Entries must be copied exactly, with nothing left out.

== Segment start ==

We ran r2SCAN+rVV10 on HfOSe (space group P213) and found that its ΔEf is -2.66 eV atom⁻¹.
When TlLaW2O8 (space group C2/c) is calculated with r2SCAN+rVV10, the ΔEf is -2.62 eV atom⁻¹.
When CaBeAlSiAs (space group P3m1) is calculated with r²SCAN, the bulk elastic modulus is 70 GPa.
We ran HSE06 on GaHf2TaO8 (gallium hafnium tantalum oxide) (space group I-42m) and found that its calculated energy gap is 5.25 eV.
When PbAl6P6Se2S24 (space group P1) is calculated with r2SCAN+rVV10, the ΔEf is -0.64 eV atom⁻¹.
When BeCdSn2P4 (beryllium cadmium tin phosphide) (space group I-4) is calculated with r²SCAN, the volume is 22.6 Å³/atom.
We ran r²SCAN on Ca2FePdH6 (space group P-3m1) and found that its ΔEf is -0.45 eV atom⁻¹.
When Sr2LaV2O7 (space group I4/mmm) is calculated with r²SCAN, the volume is 12.6 Å³/atom.
We ran PBEsol on Zr3B4S (space group P63/mmc) and found that its 300 K nanowire resistivity for a square cross section 8 nm on a side is 32.0 uOhm cm.
We ran r2SCAN+rVV10 on Cs5SnAs2P (space group P21/c) and found that its ΔEf is -0.57 eV atom⁻¹.
We ran r2SCAN with the gap of HSE06, with independent particles on Si3Se5S (space group P42/m) (gap: HSE06, wavelength: 193, period: 100, width: 30, height: 150) and found that its refractive index n of the film at 193 nm is 2.35 and its imaginary refractive index k of the film at 193 nm is 1.26.
When CdAlSbSe (space group Pmn21) is calculated with r2SCAN+rVV10, the volume is 28.5 Å³/atom.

Calculated properties

Within DFT (LDA), Sn2F3I (Cmcm) (uniaxially strained by +0.5% along [100]) is found to have a volume per atom of 21 Å³/atom. In the lab, unstrained Sn2F3I (Cmcm) shows a volume of 22.97 Å³/atom (diffraction). Within DFT (r2SCAN), ZnHgS2 (P3m1) (under 3 GPa) is found to have a volume per atom of 22 Å³/atom. Within DFT (r2SCAN), W3Sb7 (Im-3m) is found to have an electronic density of states near the Fermi level (within about 0.4 eV) of 0.785 states/eV per atom. Within vdW-DF-cx, SnZnAu2S4 (I-4) is found to have a volume per atom of 23 Å³/atom. Within DFT (r2SCAN), W3Ta3N4 (P4mm) (uniaxially strained by +0.75% along [001]) is found to have a calculated bandgap energy of 0.0 eV. SbO2 (I41/amd) was studied in SCAN (remark: doubtful: it includes the strain energy of another functional's geometry), where its structural energy difference relative to the C2/c form equals 309.1 meV/atom. Within DFT (LDA), PbAl2S4 (Cccm) (remark: doubtful) is found to have an orientationally averaged effective hole mass (harmonic average) of 0.728 m0. TiHfN (Pmn21) (biaxially strained by +2.4% in the (010) plane) was studied in PET-OMAD-S (machine-learned potential), where its volume per atom equals 14 Å³/atom. ZnCo3F8 (P2/m) (under uniaxial strain of +3% in the [010] direction, other dimensions fixed) was studied in DFT-PBE, where its maximum local spin moment equals 2.710 μB, its E_strain equals 5.162 meV/atom and its axial stress under uniaxial loading (tensile positive) equals 5.149 GPa. Within GW (G₀W₀@PBEsol), bismuth scandium oxide (R3c) (under 5 GPa) is found to have a calculated direct gap Eg,dir of 4.115 eV. Within HSE06@PBE, tungstia (Pm-3m) is found to have a calculated bandgap energy of 2.1 eV. As measured, WO3 (P21/c) has a band gap of 2.7 eV (n-type). Within DFT-PBEsol, MoRu2Al (Fm-3m) is found to have an a of 6.055 Å, a density of 9.724 g cm⁻³, an average distance from each atom to its closest neighbor of 2.622 Å, a minimum first-shell distance around Ru of 2.622 Å and a largest Ru–ligand distance in the first coordination shell of 2.622 Å. Mo6SbS8 (R-3) (+3% biaxial strain in the (0001) plane) was studied in GFN1-xTB (tight binding), where its electronic density of states near the Fermi level (within about 0.4 eV) equals 0.613 states/eV per atom, its E_strain equals 16.16 meV/atom and its mean biaxial stress (tension positive) equals 3.936 GPa. Within BLYP, Mn2YBaO5 (P4/mmm) (uniaxially strained by +1.2% along [001]) (remark: not the ground state) is found to have a magnetic moment per atom of 0.9 μB per atom. Experiment gives unstrained Mn2YBaO5 (P4/nmm) a saturation moment per atom of 0.1056 μB (powder, magnetization). Within DFT-PBE, SnLiSb (Cmc21) is found to have an electronic density of states near the Fermi level (within about 0.2 eV) of 0.288 states/eV per atom. wurtzite BAs (P63mc) (-1% biaxial strain in the (0001) plane) was studied in CHGNet 0.3.0 (machine-learned potential), where its volume per atom equals 14 Å³/atom. In the lab, unstrained BAs (F-43m) shows a volume of 13.63 Å³/atom (diffraction).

== Segment end ==

## THE COMPLETED TASK
We ran r2SCAN+rVV10 on HfOSe (space group P213) and found that its ΔEf is -2.66 eV atom⁻¹.
When TlLaW2O8 (space group C2/c) is calculated with r2SCAN+rVV10, the ΔEf is -2.62 eV atom⁻¹.
When CaBeAlSiAs (space group P3m1) is calculated with r²SCAN, the bulk elastic modulus is 70 GPa.
We ran HSE06 on GaHf2TaO8 (gallium hafnium tantalum oxide) (space group I-42m) and found that its calculated energy gap is 5.25 eV.
When PbAl6P6Se2S24 (space group P1) is calculated with r2SCAN+rVV10, the ΔEf is -0.64 eV atom⁻¹.
When BeCdSn2P4 (beryllium cadmium tin phosphide) (space group I-4) is calculated with r²SCAN, the volume is 22.6 Å³/atom.
We ran r²SCAN on Ca2FePdH6 (space group P-3m1) and found that its ΔEf is -0.45 eV atom⁻¹.
When Sr2LaV2O7 (space group I4/mmm) is calculated with r²SCAN, the volume is 12.6 Å³/atom.
We ran PBEsol on Zr3B4S (space group P63/mmc) and found that its 300 K nanowire resistivity for a square cross section 8 nm on a side is 32.0 uOhm cm.
We ran r2SCAN+rVV10 on Cs5SnAs2P (space group P21/c) and found that its ΔEf is -0.57 eV atom⁻¹.
We ran r2SCAN with the gap of HSE06, with independent particles on Si3Se5S (space group P42/m) (gap: HSE06, wavelength: 193, period: 100, width: 30, height: 150) and found that its refractive index n of the film at 193 nm is 2.35 and its imaginary refractive index k of the film at 193 nm is 1.26.
When CdAlSbSe (space group Pmn21) is calculated with r2SCAN+rVV10, the volume is 28.5 Å³/atom.

Calculated properties

Within DFT (LDA), Sn2F3I (Cmcm) (uniaxially strained by +0.5% along [100]) is found to have a volume per atom of 21 Å³/atom. In the lab, unstrained Sn2F3I (Cmcm) shows a volume of 22.97 Å³/atom (diffraction). Within DFT (r2SCAN), ZnHgS2 (P3m1) (under 3 GPa) is found to have a volume per atom of 22 Å³/atom. Within DFT (r2SCAN), W3Sb7 (Im-3m) is found to have an electronic density of states near the Fermi level (within about 0.4 eV) of 0.785 states/eV per atom. Within vdW-DF-cx, SnZnAu2S4 (I-4) is found to have a volume per atom of 23 Å³/atom. Within DFT (r2SCAN), W3Ta3N4 (P4mm) (uniaxially strained by +0.75% along [001]) is found to have a calculated bandgap energy of 0.0 eV. SbO2 (I41/amd) was studied in SCAN (remark: doubtful: it includes the strain energy of another functional's geometry), where its structural energy difference relative to the C2/c form equals 309.1 meV/atom. Within DFT (LDA), PbAl2S4 (Cccm) (remark: doubtful) is found to have an orientationally averaged effective hole mass (harmonic average) of 0.728 m0. TiHfN (Pmn21) (biaxially strained by +2.4% in the (010) plane) was studied in PET-OMAD-S (machine-learned potential), where its volume per atom equals 14 Å³/atom. ZnCo3F8 (P2/m) (under uniaxial strain of +3% in the [010] direction, other dimensions fixed) was studied in DFT-PBE, where its maximum local spin moment equals 2.710 μB, its E_strain equals 5.162 meV/atom and its axial stress under uniaxial loading (tensile positive) equals 5.149 GPa. Within GW (G₀W₀@PBEsol), bismuth scandium oxide (R3c) (under 5 GPa) is found to have a calculated direct gap Eg,dir of 4.115 eV. Within HSE06@PBE, tungstia (Pm-3m) is found to have a calculated bandgap energy of 2.1 eV. As measured, WO3 (P21/c) has a band gap of 2.7 eV (n-type). Within DFT-PBEsol, MoRu2Al (Fm-3m) is found to have an a of 6.055 Å, a density of 9.724 g cm⁻³, an average distance from each atom to its closest neighbor of 2.622 Å, a minimum first-shell distance around Ru of 2.622 Å and a largest Ru–ligand distance in the first coordination shell of 2.622 Å. Mo6SbS8 (R-3) (+3% biaxial strain in the (0001) plane) was studied in GFN1-xTB (tight binding), where its electronic density of states near the Fermi level (within about 0.4 eV) equals 0.613 states/eV per atom, its E_strain equals 16.16 meV/atom and its mean biaxial stress (tension positive) equals 3.936 GPa. Within BLYP, Mn2YBaO5 (P4/mmm) (uniaxially strained by +1.2% along [001]) (remark: not the ground state) is found to have a magnetic moment per atom of 0.9 μB per atom. Experiment gives unstrained Mn2YBaO5 (P4/nmm) a saturation moment per atom of 0.1056 μB (powder, magnetization). Within DFT-PBE, SnLiSb (Cmc21) is found to have an electronic density of states near the Fermi level (within about 0.2 eV) of 0.288 states/eV per atom. wurtzite BAs (P63mc) (-1% biaxial strain in the (0001) plane) was studied in CHGNet 0.3.0 (machine-learned potential), where its volume per atom equals 14 Å³/atom. In the lab, unstrained BAs (F-43m) shows a volume of 13.63 Å³/atom (diffraction).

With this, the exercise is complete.